Wednesday's inventory report from the U.S. Energy Information Administration was bullish for the oil complex across the board, showing total commercial crude and petroleum product supplies declined by a massive 9.7 million bbl in the week ended Oct. 15. Gasoline consumption spiked above 9.6 million barrels per day (bpd), and domestic production unexpectedly declined 100,000 bpd to 11.3 million bpd. Domestic refiners, meanwhile, continued to reduce run rates, which fell by 2 percentage points to 84.7%, suggesting continued rollout of seasonal maintenance programs. As a result, domestic gasoline stockpiles dropped by a larger-than-expected 5.4 million bbl last week, compared with analysts' expectations for inventories to decrease by 1.1 million bbl. Distillate inventories, which includes heating oil and distillate fuels, fell by 3.9 million bbl to 125.4 million bbl and are now about 10% below the five-year average. Analysts were forecasting a much smaller 900,000-bbl decline.
Earlier in a session, oil futures came under selling pressure from a myriad of downward revisions to the global economic growth, including the International Monetary Fund's 1.1% cut to Asia's growth that followed a disappointing print on China's gross domestic product for the third quarter. In its latest Beige Book released Wednesday afternoon, the U.S. Federal Reserve said domestic growth slowed this fall under pressure from supply chain disruptions and shortages of labor. "Outlooks for near-term economic activity remained positive, overall, but some Districts noted increased uncertainty and more cautious optimism than in previous months," according to the summary of information from the Fed's 12 regional districts, prepared as part of a broad range of briefings ahead of policymakers' Nov. 2-3 meeting. Wednesday's report also shed some light on increasing price pressures from supply bottlenecks as well as the tight labor market.
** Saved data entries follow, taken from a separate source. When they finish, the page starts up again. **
First-principles data

alpha-quartz O2Si, ε_[0001] = +1.5%, uniaxial | Tersoff (force field) | V/N 13.8 Å^3/atom [lab value: unstrained O2Si (P3221): volume 12.56 Å³/atom (diffraction)]
CsKNa2Te2 in P4mm | WC | V/N 37.2 Å^3/atom
BaCdO2 in P3121 | WC | V/N 19.4 Å^3/atom [lab value: BaCdO2 (Pnma): volume 16.86 Å³/atom (diffraction)]
Hf2InN in R-3m | rVV10 | V/N 17.3 Å^3/atom
B2NP in P3m1, (10-10) in-plane biaxial strain of +2% | optB88-vdW | V/N 9.4 Å^3/atom
Br2IK in R-3m | r2SCAN meta-GGA | V/N 36.8 Å^3/atom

"Many firms raised selling prices indicating a greater ability to pass along cost increases to customers amid strong demand," the Fed districts reported. Inflation has been running well above the Fed's 2% target for the last several months. Policymakers are keenly focused on the drivers of those price rises and whether they will, as most expect, recede next year.
Fed officials are poised to begin reducing the central bank's $120 billion in monthly bond purchases as soon as next month, according to the analysts, despite unexpectedly weak job growth in August and September.